The catastrophe was that when the computer containing the files failed, I was
left with a useless shortcut on the other one, when I thought I had two
month's work.
And I am _not_ telling the computer to "paste shortcut". I'm telling it to
"paste", and it doesn't. It goes ahead and sabotages me on its own
initiative. It doesn't tell me it's doing something totally different from
what I asked for. I cannot think of a much more dangerous flaw.
When I try and drag the files from "My network places" to "my computer", as
you suggest, it won't. I get the "no entry" sign.

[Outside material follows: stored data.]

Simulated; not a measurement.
{"formula": "BiVO4", "space_group": "I4_1/a", "property": "relaxed structure and ground state", "method": {"name": "rev-vdW-DF2", "program": "VASP 6.6.1", "in_general": "The crystal is relaxed with density functional theory in VASP, a plane-wave PAW code, using rev-vdW-DF2, a nonlocal van der Waals functional, with spin. DFT starts from a learned potential's guess (PET-MAD or PET-OMat) where that lies near the starting structure, and from the starting structure too where the guess goes far. A few collinear magnetic orders are tried wherever a moment survives, and the relaxation keeps the starting symmetry unless such an order lowers it. All this is at 0 K, for perfectly ordered crystals, without zero-point energy, spin–orbit coupling or a Hubbard U. VASP gives the energies, forces and stresses, and our own optimiser moves the atoms and the cell, with the stress corrected for the finite cutoff.", "caveats": ["Spin–orbit coupling, which is left out, may narrow this gap. In our tests on 266 insulators with bismuth, pooled over methods from PBE and r²SCAN to hybrids and G₀W₀, it took 0.45 eV off the gap in the median, and up to 1.7."]}, "values": {"volume_Å3_per_atom": 12.86, "density_g_per_cm3": 6.97, "formation_energy_eV_per_atom": -2.106, "band_gap_eV": 2.14, "least_direct_gap_eV": 2.2, "magnetic_order": "none"}, "structure": {"origin_choice": 2, "cell": {"a": 5.14, "c": 11.68}, "sites": [["Bi", "4a", 0, 0.25, 0.125], ["V", "4b", 0, 0.25, 0.625], ["O", "16f", 0.1392, -0.0007, 0.2961]], "relaxed_in": "rev-vdW-DF2", "starting_structure": "a calculated one from the Materials Project", "before_relaxation": {"space_group": "I4_1/a", "origin_choice": 2, "cell": {"a": 5.122, "c": 11.592}, "sites": [["Bi", "4a", 0, 0.25, 0.125], ["V", "4b", 0, 0.25, 0.625], ["O", "16f", 0.141, 0, 0.2959]]}}, "measured": ["Measured at 295 K, in space group C2/c: a = 7.247 Å, b = 11.697 Å, c = 5.090 Å and β = 134.22° (Sleight et al., Materials Research Bulletin, 1979; COD 9013437). The relaxed volume is 0.2% smaller. The relaxed crystal is more symmetric than the measured one: its cell's shape differs by strains of up to 1.1%, and its atoms are displaced by up to 0.10 Å."], "notes_on_the_results": {"notes": ["Relaxed BiVO₄: space group I4_1/a, 12 atoms in the primitive cell, 12.86 Å³ per atom, 6.97 g/cm³", "Neighbours: Bi has 8 O (4 at 2.44 and 4 at 2.48 Å) [BiO₈ triangular dodecahedron]. V has 4 O at 1.73 Å [VO₄ tetrahedron, angles 106 to 116°]. O has 1 V at 1.73 Å and 2 Bi at 2.44 and 2.48 Å. The shortest Bi–V distance is 3.63 Å, Bi–Bi 3.89 Å and V–V 3.89 Å.", "Formation energy: −2.106 eV per atom, from rhombohedral Bi (space group R-3m), bcc V (space group Im-3m) and O₂ molecules.", "Magnetism: no moments survive from a start with parallel spins.", "Band gap (rev-vdW-DF2): 2.14 eV, indirect, from a point near k = (0.3, 0.37, 0) to a point near k = (0.09, 0.5, 0). The least direct gap is 2.20 eV, at a point near k = (0.11, 0.46, 0). Spin–orbit coupling, which is left out, may narrow this gap. In our tests on 266 insulators with bismuth, pooled over methods from PBE and r²SCAN to hybrids and G₀W₀, it took 0.45 eV off the gap in the median, and up to 1.7. Here k is in the reciprocal axes of the conventional cell."]}, "run_times": {"this_calculation": ["The learned potential PET-OMat, first guess at the structure, which DFT may not use (12 atoms): 10 s on 4 vCPUs (AMD EPYC).", "VASP, rev-vdW-DF2 single point, 2 runs (12 atoms): 55 s (32 k-points, spin-polarised, light settings) and 85 s (128 k-points) on 16 vCPUs (Intel Xeon).", "The learned potential PET-OMat, finite-difference Hessian to precondition DFT's relaxation (12 atoms): 10 s on 4 vCPUs (AMD EPYC).", "VASP, rev-vdW-DF2 relaxation (12 atoms, 32 k-points, 4 steps): 1.8 min on 16 vCPUs (Intel Xeon).", "VASP, rev-vdW-DF2 single point with band energies (12 atoms, 75 k-points, bands at 132 k-points): 3.5 min on 16 vCPUs (Intel Xeon).", "Together these used 2.1 vCPU-hours."]}}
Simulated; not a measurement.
{"formula": "CoBr2", "space_group": "P-3m1", "property": "the electronic and static permittivities, Born charges and optical vibrations at Γ", "method": {"name": "the dielectric response, starting from the crystal as relaxed in BLYP", "program": "our DFT code", "run_in": "BLYP", "as_run": ["Our DFT code calculated the response to a field and the vibrations at Γ by perturbation theory in BLYP, for the relaxed crystal, in its magnetic order and averaged over that order's domains."], "by_quantity": ["birefringence: BLYP, of the electrons alone, at long wavelengths; in size", "refractive index: BLYP, of the electrons alone, at long wavelengths"], "in_general": "Perturbation theory gives the electronic permittivity and, except in most magnets, the Born charges. Where it can't take the ground state's functional, another stands in. Harmonic vibrations give the ions' part. Against measurements, r²SCAN's electronic permittivity was typically 5% off (HSE06's 2%), at worst 31% high or 66% low, and the top frequency 3%. Across 120 crystals, r²SCAN's static permittivity was typically 4% off below 20, and 21% above. Our DFT code gives the electrons' response and force constants. A repeat uses VASP. Our own scripts take slopes where runs give only forces or Berry phases, impose symmetry and sum rules, find the modes, and apply Gonze and Lee's formulas.", "caveats": ["In our tests r²SCAN's ε∞ was 7% above measurement in GaAs, but 29% in Cu₂O, whose band edge has d states."]}, "notes": ["Our DFT code calculated the response to a field and the vibrations at Γ by perturbation theory in BLYP, for the relaxed crystal, in its magnetic order and averaged over that order's domains."], "caution": "Some of these results are doubtful; see the notes after them.", "values": {"electronic_permittivity": 3.68, "static_permittivity": 5.8, "refractive_index": 1.919, "birefringence": 0.841, "lowest_optical_vibration_at_Γ_in_cm⁻¹": 85, "highest_vibration_at_Γ_without_the_longitudinal_shift_in_cm⁻¹": 171, "highest_vibration_at_Γ_with_the_longitudinal_shift_in_cm⁻¹": 178}, "structure": {"cell": {"a": 3.868, "c": 10.699}, "sites": [["Co", "1a", 0, 0, 0], ["Br", "2d", "1/3", "2/3", 0.1329]], "relaxed_in": "BLYP", "starting_structure": "a calculated one from the Materials Project"}, "notes_on_the_results": {"notes": ["Electronic permittivity ε∞, with the ions held: 4.66 in the plane of a and b and 1.74 along c, with a mean of 3.68. Well below the gap and above the vibrations, the mean gives a refractive index of 1.919, and the birefringence is 0.841, with the lower index for a field along c. In BLYP, whose gaps are usually too narrow, the least direct gap is only 0.50 eV, so the index and the figures that follow from it may be too large. In our tests r²SCAN's ε∞ was 7% above measurement in GaAs, but 29% in Cu₂O, whose band edge has d states.", "Born charges in e, as means over directions: Co +1.97 (principal values +0.55, +2.68 and +2.68), Br −0.98 (principal values −1.34, −1.34 and −0.28).", "Static permittivity, with the ions free and the cell held: 7.77 in the plane of a and b and 1.82 along c, with a mean of 5.79. Of the 2.11 that the ions add to the mean, 2.08 comes from the vibration at 138 cm⁻¹ (kinetic energy 73% Co and 27% Br). The polar vibrations' mean frequency, weighted by what each adds and taken over inverse squares, is 138 cm⁻¹.", "Optical vibrations at Γ, without the longitudinal shift, in cm⁻¹: 85 (×2), 138* (×2), 138, 171*. Those marked * are infrared-active. The lowest one's kinetic energy is 100% Br, and the highest one's 73% Co and 27% Br. With the field that a long polar wave brings, the highest frequency in any direction is 178 cm⁻¹."], "on_the_method": {"caveats": ["In BLYP, whose gaps are usually too narrow, the least direct gap is only 0.50 eV, so the index and the figures that follow from it may be too large.", "Its layers, chains or molecules are all but unbound in this functional, so its volume probably depends on where the relaxation stopped."]}}, "run_times": {"this_calculation": ["Our DFT code, BLYP DFPT Γ-point phonons, permittivity and Born charges with their ground state (12 atoms, 75 k-points, 144-point k-mesh for the field's response in a reduced basis, spin-polarised): 28 min on 16 vCPUs (Intel Xeon)."]}}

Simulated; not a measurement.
{"formula": "KN3O4", "space_group": "P2_1/c", "property": "relaxed structure and formation energy", "method": {"name": "r²SCAN", "program": "dft", "known_error": "On oxides and halides in our tests, it missed measured formation enthalpies by 0.07 eV per atom and volumes by 1% on average. Its competing phases and elements may have used any of our builds. Put on one zero, their energies agreed within 0.13 meV per atom in nine of ten, but about one magnetic run in fifty ended in another state."}, "notes": ["A learned potential took the relaxation's first steps, and DFT finished it. No distortion of lower symmetry was looked for, except any that an order of spins or orbitals brings, so the crystal may be unstable against one.", "The hull is built from a list of measured and predicted phases of these elements, in the same method. Most of those were relaxed by a learned potential and then loosely by DFT, which in a few left the potential's cell as it was.", "A label such as N1 counts that element's sites, in the structure's order.", "The formation energy is relative to bcc K, N₂ molecules and O₂ molecules.", "Our list of phases has no other structure of this formula, so none was compared.", "The gap in r²SCAN is typically 20 to 30% too narrow, by our tests."], "values": {"formation_energy_eV_per_atom": -0.447, "energy_above_hull_meV_per_atom": 251, "cohesive_energy_eV_per_atom": 3.77, "band_gap_eV": 3.36, "gap_is_direct": false, "least_direct_gap_eV": 3.38, "density_g_per_cm3": 2.24, "volume_Å3_per_atom": 13.42, "magnetic_order": "none", "dimensions_of_bonding": 3, "is_polar": false, "nearest_neighbours_Å": {"N–O": 1.23, "N–N": 1.35, "K–O": 2.81}, "neighbours": {"K": "9 O at 2.81 to 3.10 Å and 3 N (1 at 3.08, 1 at 3.23 and 1 at 3.32 Å) [3 more N at 3.44 to 3.53 Å]", "N1": "2 N at 1.35 and 1.38 Å (115° apart) and 2 K at 3.08 and 3.32 Å", "N2 and N3": "2 O at 1.23 to 1.24 Å and 1 N at 1.35 to 1.38 Å", "O1, O3 and O4": "1 N at 1.23 to 1.24 Å and 2 K at 2.82 to 3.10 Å", "O2": "1 N at 1.24 Å and 3 K (1 at 2.81, 1 at 2.90 and 1 at 3.02 Å)"}, "shortest_distances_of_other_pairs_Å": {"K–K": 4.0}, "lowest_mixture_of_other_formulas": [{"formula": "KNO3", "space_group": "Pnma", "share_of_atoms": 0.625, "formation_energy_eV_per_atom": -1.059, "structure_is_from": "the Materials Project"}, {"formula": "N2", "space_group": "Pa-3", "share_of_atoms": 0.188, "formation_energy_eV_per_atom": -0.016, "structure_is_from": "the Materials Project"}, {"formula": "N2O4", "space_group": "Im-3", "share_of_atoms": 0.188, "formation_energy_eV_per_atom": -0.176, "structure_is_from": "the Materials Project"}], "energy_above_that_mixture_meV_per_atom": 251}, "measured": ["Measured at 200 K: a = 6.603 Å, b = 9.169 Å, c = 9.066 Å and β = 128.38° (Hardie et al., Acta Crystallographica B, 2001; COD 2103603). The relaxed volume is 0.2% smaller. In the measured cell, the relaxed fractional coordinates put every atom within 0.05 Å of its measured place.", "Measured: density 2.201 g/cm³.", "Measured: density 2.171 g/cm³.", "Measured: formation enthalpy -264.18 kJ/mol.", "Measured: formation enthalpy -250 kJ/mol."], "structure": {"cell": {"a": 6.629, "b": 9.067, "c": 9.146, "beta": 128.62}, "sites": [["K", "4e", 0.0239, 0.1544, 0.1664], ["N", "4e", 0.353, 0.1241, 0.5946], ["N", "4e", 0.3802, 0.0401, 0.7315], ["N", "4e", 0.4235, 0.6596, 0.8723], ["O", "4e", 0.1842, 0.0411, 0.7194], ["O", "4e", 0.2081, 0.6603, 0.7162], ["O", "4e", 0.4294, 0.036, 0.1559], ["O", "4e", 0.455, 0.7018, 0.0145]], "relaxed_in": "r²SCAN", "before_relaxation": {"source": "a measured one from the Crystallography Open Database", "space_group": "P2_1/c", "cell": {"a": 6.603, "b": 9.169, "c": 9.066, "beta": 128.38}, "sites": [["K", "4e", 0.0286, 0.1574, 0.1693], ["N", "4e", 0.3524, 0.1234, 0.5937], ["N", "4e", 0.3806, 0.0378, 0.7316], ["N", "4e", 0.4214, 0.659, 0.8703], ["O", "4e", 0.185, 0.0385, 0.7208], ["O", "4e", 0.2057, 0.6558, 0.7144], ["O", "4e", 0.4295, 0.0381, 0.1565], ["O", "4e", 0.4506, 0.7051, 0.0113]]}}, "notes_on_the_results": {"notes": ["The relaxed crystal is itself among the listed phases, one from the Materials Project, and the Materials Project or the COD lists a sample in its space group.", "No moments survive from a start with parallel spins.", "The band gap is indirect, from Γ to a point near k = (0.13, 0.06, −0.47). The least direct gap lies at a point near k = (0.06, 0.06, −0.39). Here k is in the reciprocal axes of the conventional cell."]}, "run_times": {"relaxation_and_ground_state": ["The learned potential PET-MAD, first guess at the structure, which DFT may not use (32 atoms): 15 s on 4 vCPUs (AMD EPYC).", "r²SCAN single point, 2 runs (32 atoms): 6 s (24 k-points, spin-polarised) and 14 s (90 k-points) on 16 vCPUs (AMD EPYC).", "r²SCAN relaxation (32 atoms, 24 k-points, 8 steps): 18 s on 16 vCPUs (AMD EPYC).", "r²SCAN single point with band energies, 3 runs (32 atoms, 24 k-points): from 6 s (bands at 37 k-points) to 15 s (bands at 81 k-points) on 16 vCPUs (AMD EPYC), summing to 28 s.", "Together these used 19 vCPU-minutes."]}}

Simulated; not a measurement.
{"formula": "SrCd2Br6·8H2O", "space_group": "P2_12_12", "property": "spin–orbit splittings at the band edges", "method": {"name": "r²SCAN with spin–orbit coupling", "program": "dft", "known_error": "In our tests on 11 semiconductors with no atom heavier than tellurium, r²SCAN's split-off energies were typically 5% under the measured ones (in Carrier and Wei, arXiv:cond-mat/0403409), while its gaps are usually too narrow, and its spin splittings have had only one test against measurement (Sakano et al., arXiv:1205.3005)."}, "notes": ["The bands, and so the gap, were made self-consistent with spin–orbit coupling, with no atom moved.", "Coordinates of k are in the reciprocal axes of the conventional cell.", "The remaining notes are on the crystal's structure and ground state.", "The gap in r²SCAN+rVV10 is typically 20 to 30% too narrow, by our tests."], "structure": {"cell": {"a": 4.09, "b": 24.38, "c": 8.687}, "sites": [["Sr", "2a", 0, 0, 0.1904], ["Cd", "4c", -0.0163, 0.6967, 0.3562], ["O", "2a", 0, 0, 0.484], ["O", "2b", 0, 0.5, 0.01], ["O", "4c", -0.0039, 0.4387, 0.7048], ["O", "4c", 0.0129, 0.0887, 1.0159], ["O", "4c", 0.0016, 0.649, 0.8825], ["H", "4c", 0.0983, 0.973, 0.5524], ["H", "4c", -0.0328, 0.4357, 0.5939], ["H", "4c", 0.0213, 0.9102, 0.9052], ["H", "4c", -0.0011, 0.4007, 0.7445], ["H", "4c", 0.2037, 0.3609, 0.933], ["H", "4c", -0.0194, 0.4689, 0.08], ["H", "4c", 0.0053, 0.6887, 0.8699], ["H", "4c", 0.1932, 0.115, 1.037], ["Br", "4c", -0.032, 0.5854, 0.3089], ["Br", "4c", -0.0192, 0.8124, 0.4215], ["Br", "4c", -0.0143, 0.7848, 0.847]], "relaxed_in": "r²SCAN+rVV10", "starting_structure": "a measured one from the Crystallography Open Database"}, "values": {"r²SCAN_gap_without_the_coupling_eV": 3.73, "r²SCAN_gap_with_the_coupling_eV": 3.64, "valence_top_at": "zone-boundary point k = (0, 0, 0.5)", "conduction_bottom_at": "Γ", "valence_spin_splitting_meV": 0, "valence_spin_splitting_coefficient_α_eV_Å": 0.05, "conduction_spin_splitting_meV": 0, "conduction_spin_splitting_coefficient_α_eV_Å": "under 0.05"}, "ground_state": {"method": "r²SCAN+rVV10", "program": "dft", "energy_above_hull_meV_per_atom": 0, "magnetic_order": "none"}, "notes_on_the_results": {"notes": ["Without the coupling, the valence edge at the zone-boundary point k = (0, 0, 0.5) has three levels within 51 meV. With it, the second pair of levels there lies 31 meV lower than the first, and the third 97 meV lower. The closest fit to one threefold level has a split-off energy of 69 meV. That doesn't count as a value, since without the coupling another level lies only 64 meV beyond them, and may be among those pairs.", "Without the coupling, the conduction edge isn't a threefold level that lies clear of the other bands, so it gets no split-off energy.", "Spins at the valence edge: the band's two branches lie within 1 meV of each other. Near the zone-boundary point k = (0, 0, 0.5) they part by 2αk, with a linear coefficient α of 0.05 eV Å along [0 1 0], under 0.05 along [0 0 1], and next to nothing at right angles to both. The spins keep mostly to one axis, along [0 1 0]. Their component along it makes up 97% of their squared length, with each direction of k weighted by its splitting squared. But the spin–orbit field that splits the branches keeps less to one axis than the spins do, since they follow it more fully along some axes than along others. The field's share, which is the largest α² over the sum of α² along α's three principal axes, is 64%, and counts as the overall share. Rashba's pattern makes up 0% of the spins' squared length, with the same weights.", "Spins at the conduction edge: the band's two branches lie within 1 meV of each other. Near Γ they have no splitting that is linear in k, or one with a coefficient under 0.05 eV Å."]}, "run_times": {"this_property": ["r²SCAN single point, 2 runs (66 atoms): 17 s (18 k-points) and 40 s (56 k-points) on 16 vCPUs (AMD EPYC).", "r²SCAN single point with band energies, 2 runs (66 atoms, 18 k-points): 44 s (bands at 16 k-points) and 53 s (bands at 37 k-points) on 16 vCPUs (AMD EPYC).", "r²SCAN+SOC single point with band energies (66 atoms, 18 k-points, with a search for the band edges over many further k-points): 6.9 min on 16 vCPUs (AMD EPYC).", "Together these used 2.5 vCPU-hours."]}}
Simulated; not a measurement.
{"formula": "CsYbAlTe3", "space_group": "Cmcm", "property": "orbital make-up of the electronic states", "method": {"name": "r²SCAN+rVV10, with Löwdin's projections of the states", "program": "our DFT code", "known_error": "In our tests on 61 crystals, our DFT code and VASP agreed within 0.05 eV on a centre and 1 point on a share nine times in ten, but another choice of orbitals often changes a share by 10 to 60% of itself, and typically moves a centre by 0.1 eV, or by 0.3 for an early metal's d and 0.7 for a metal's p."}, "notes": ["Our DFT code projects the states on free atoms' orbitals, made orthogonal by Löwdin's method, and our own script averages over energy, so counts and shares are approximate.", "A shell's centre is the mean energy of the middle 80% of its filled states, over all its element's atoms, and its marks are the means around their 10% and 90% points. Its count includes its share of the bonds, so a formally empty shell has one too.", "Densities of states are of both spins, and are converged to about 5%, except beside narrow peaks and in dips. Those at the Fermi level are averaged over about 0.1 eV, so beside a steep edge they take in its tail.", "The empty d shell of Cs isn't projected on, though those of Ca, Sr and Ba are. So the other atoms' figures take in part of that weight, and can read up to about a fifth higher than they would beside one of those three.", "The rest of the states lies in shells that aren't named, such as most elements' outer s, or in no orbital, as between the atoms. Most metals' empty p shells aren't projected on, so their neighbours' counts and shares take in part of that weight.", "The d shell of Yb is wide enough to take in part of the neighbours' states, so its weight in the filled states and at the Fermi level can be too high.", "These states are calculated without spin–orbit coupling, which would split Cs 5p, Te 5p and Yb 4f.", "The remaining notes are on the crystal's structure and ground state.", "r²SCAN binds trivalent Yb too weakly, by about 0.6 eV for each Yb atom beyond its usual error, and divalent YbCl₂ by 0.4, in our tests against measurement."], "caution": "Some of these results are doubtful; see the notes after them.", "values": {"filled_shells": {"Cs 5p": {"electrons_per_atom": 6.0, "centre_eV": -10.1, "lower_mark_eV": -10.3, "upper_mark_eV": -10.0}, "Yb 5d": {"electrons_per_atom": 1.6, "centre_eV": null, "lower_mark_eV": null, "upper_mark_eV": -2.5}, "Yb 4f": {"electrons_per_atom": 13.8, "centre_eV": -0.14, "lower_mark_eV": -0.2, "upper_mark_eV": -0.1}, "Al 3p": {"electrons_per_atom": 1.8, "centre_eV": null, "lower_mark_eV": null, "upper_mark_eV": -3.4}, "Te 5s": {"electrons_per_atom": 1.6, "centre_eV": -12.1, "lower_mark_eV": -13.0, "upper_mark_eV": -9.0}, "Te 5p": {"electrons_per_atom": 4.6, "centre_eV": -3.45, "lower_mark_eV": -5.4, "upper_mark_eV": -2.3}}, "states_at_the_fermi_level_per_eV_per_atom": 0.43, "mean_states_per_eV_per_atom_in_ranges_from_the_fermi_level": {"−1.5 to 0 eV": 1.55, "−0.3 to 0 eV": 7.72, "0 to 0.3 eV": 0.14, "0 to 1.5 eV": 0.31}, "shares_at_the_fermi_level_percent": {"Yb 4f": 97, "Te 5p": 1, "the rest": 1}, "states_at_the_fermi_level_per_eV_per_atom_of_its_element": {"Yb 5d": 0.009, "Yb 4f": 2.48, "Al 3p": 0.009, "Te 5s": 0.001, "Te 5p": 0.012}}, "structure": {"cell": {"a": 4.415, "b": 16.855, "c": 11.81}, "sites": [["Cs", "4c", 0, 0.2594, 0.25], ["Yb", "4a", 0, 0, 0], ["Al", "4c", 0, 0.5428, 0.25], ["Te", "4c", 0, 0.9454, 0.25], ["Te", "8f", 0, 0.3756, 0.5642]], "relaxed_in": "r²SCAN+rVV10", "starting_structure": "a calculated one from the Open Quantum Materials Database"}, "ground_state": {"method": "r²SCAN+rVV10", "program": "our DFT code", "energy_above_hull_meV_per_atom": 29, "magnetic_order": "none"}, "notes_on_the_results": {"notes": ["Part of Yb 5d lies far down, among the s bands, which pull its lower mark down to −12.2 eV, and can pull its centre too, which comes out at −5.60 eV, so neither is given as a value.", "Part of Al 3p lies far down, among the s bands, which pull its lower mark down to −12.3 eV, and can pull its centre too, which comes out at −6.11 eV, so neither is given as a value.", "Energies are from the Fermi level, and states are counted down to −12 eV, or −17 for Cs 5p, Yb 5d, Al 3p, Te 5s and Te 5p. A shell may have gaps between its marks, so its centre is a mean and needn't be a level. Weight in a distant band can pull a mark far out, and the centre too.", "Averaged over about 0.1 eV, the curve that gives the ranges' means has 3.271 at its own Fermi level, so the figures at the Fermi level depend much on how the states are smeared and sampled.", "Within 1.5 eV of the Fermi level the density of states, per eV and atom and averaged over about 0.1 eV, is highest (10.47) at −0.15 eV. It stays above half of that from −0.23 to −0.03 eV. Unaveraged, it is under 0.002, as in a gap or a very light band, from about −1.79 to −0.34 eV.", "The remaining notes are on the crystal's structure and ground state.", "r²SCAN puts ytterbium's filled 4f states too high, which often closes a gap. In that functional the crystal's electrons nearly fill whole bands, so the real one may well be a semiconductor.", "Spin–orbit coupling takes the ground state's density of states at the Fermi level from 0.43 to 1.92 per eV per atom. So large a change may come from a sharp peak, and is then unreliable."]}, "run_times": {"this_property": ["Our DFT code, r²SCAN+rVV10 single point with density of states (12 atoms, 192 k-points, 1,350-point k-mesh for the density of states): 3.0 min on 16 vCPUs (Intel Xeon)."]}}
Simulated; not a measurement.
{"formula": "Bi4As2Se3", "space_group": "P-3m1", "property": "core-level shift in X-ray photoemission", "of": {"line": "Bi 4f", "reference": "bismuth, in space group 166"}, "method": {"name": "r²SCAN without spin–orbit coupling, with a core electron taken out of one atom in a supercell of 81 atoms, and the valence electrons relaxed (ΔSCF). Our own script subtracts the reference crystal's result", "program": "VASP 6.6.1, with our DFT code and pydefect 0.10.1 for a charged supercell's images", "known_error": "In our tests on 31 lines of mostly covalent crystals with a gap and no oxygen or halogen, it missed the measured shifts by 0.3 eV on average, usually too high, and by about 0.9 in diamond, AlN and ZnS, while in ionic oxides most shifts were about 1 eV too high."}, "notes": ["The hole leaves the supercell charged. The screening part includes a correction of +0.04 eV for its periodic images, with the electrons' permittivity of 20.9 to 37.7 that our DFT code gives in r²SCAN.", "Counted from the valence band's top, as the known error's measurements of such crystals are too, a shift tells as much of that top as of the atom's charge. Counted from the Fermi level, as most spectra are, the line would lie higher by up to that top's real distance from the conduction band. The top is r²SCAN's, whose error differs between kinds of state, so a small shift between two crystals with unlike tops may be the functional's.", "If the valence band's top is mainly of the p states of Bi, spin–orbit coupling would raise it, and the shift with it, by tenths of an eV.", "The sites of Bi are numbered as the structure lists them, and a value without a site is the mean over its atoms.", "A positive shift is a higher binding energy than the reference's. The initial-state part is from the level's depth in the ground state, and the screening part is positive where the hole is screened less well than in the reference. Satellites, vibrations and surfaces are left out.", "The level's depth is from the crystal's own cell, and the screening part from two runs of the supercell with the same settings, with the hole and without. There the hole's atom is a species of its own, and the others may have softer PAW files.", "The reference was calculated at its measured structure.", "The remaining notes are on the crystal's structure and ground state.", "Without spin–orbit coupling, the gap in r²SCAN+rVV10 of a compound of Pb, Bi or Po can be far wider than the real one, as it is in PbTe and Bi₂Te₃.", "With spin–orbit coupling a gap in r²SCAN+rVV10 is usually too narrow, so it needn't be nearer the real one than the gap without."], "caution": "Some of these results are doubtful; see the notes after them.", "values": {"binding_energy_from_the_valence_band_top_eV": 157.35, "binding_energy_shift_eV": 0.35, "initial_state_part_eV": 0.28, "screening_part_eV": 0.07, "binding_energy_from_the_valence_band_top_by_site_eV": {"Bi1": 157.51, "Bi2": 157.2}, "binding_energy_shift_by_site_eV": {"Bi1": 0.51, "Bi2": 0.2}, "initial_state_part_by_site_eV": {"Bi1": 0.4, "Bi2": 0.16}, "screening_part_by_site_eV": {"Bi1": 0.11, "Bi2": 0.04}, "counted_from": "the valence band's top", "reference_counted_from": "the Fermi level"}, "structure": {"cell": {"a": 4.174, "c": 16.699}, "sites": [["Bi", "2c", 0, 0, 0.3271], ["Bi", "2d", "1/3", "2/3", 0.1155], ["As", "2d", "1/3", "2/3", 0.7899], ["Se", "1a", 0, 0, 0], ["Se", "2d", "1/3", "2/3", 0.4187]], "relaxed_in": "r²SCAN+rVV10", "starting_structure": "a calculated one from the Alexandria database"}, "ground_state": {"method": "r²SCAN+rVV10", "program": "our DFT code", "energy_above_hull_meV_per_atom": 30, "magnetic_order": "none"}, "notes_on_the_results": {"notes": ["In the supercell of the reference, bismuth, the hole raises the Fermi level by 0.3 eV, so these energies may all be too low by up to that much.", "The remaining notes are on the crystal's structure and ground state.", "Spin–orbit coupling takes the ground state's density of states at the Fermi level from 0.00 to 0.03 per eV per atom."]}, "run_times": {"this_property": ["Our DFT code, r²SCAN DFPT permittivity and Born charges with their ground state (9 atoms, 225 k-points, 1,152-point k-mesh for the density and further k-points of its own for the field's response): 70 s on 16 vCPUs (AMD EPYC).", "pydefect, image-charge correction: 2 s on 4 vCPUs (AMD EPYC).", "Its runs, timed or not, include those on its reference."]}}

Meanwhile, however, I have found the answer. The folder was set for
sharing, and with permission for files to be altered, but it was NOT in the
"shared documents" folder (not needing to be, on a computer with only one
account). Placing it in that folder did enable me to copy it to another
computer.
So all's well ... However, I can't imagine how anyone could design a system
that allowed you to think you had backed up when you hadn't.
I don't think the danger is widely appreciated. After the catastrophe I
spent an hour on the phone with MS technical support sorting out other folder
permissions issues, and they were unable to suggest any explanation as to why
copy-and-pasting had resulted instead in the creation of a mere shortcut.
Incidentally, in case anyone in MS reads these pages, the shortcut in the
"notification of replies" email consistently takes me to an empty window.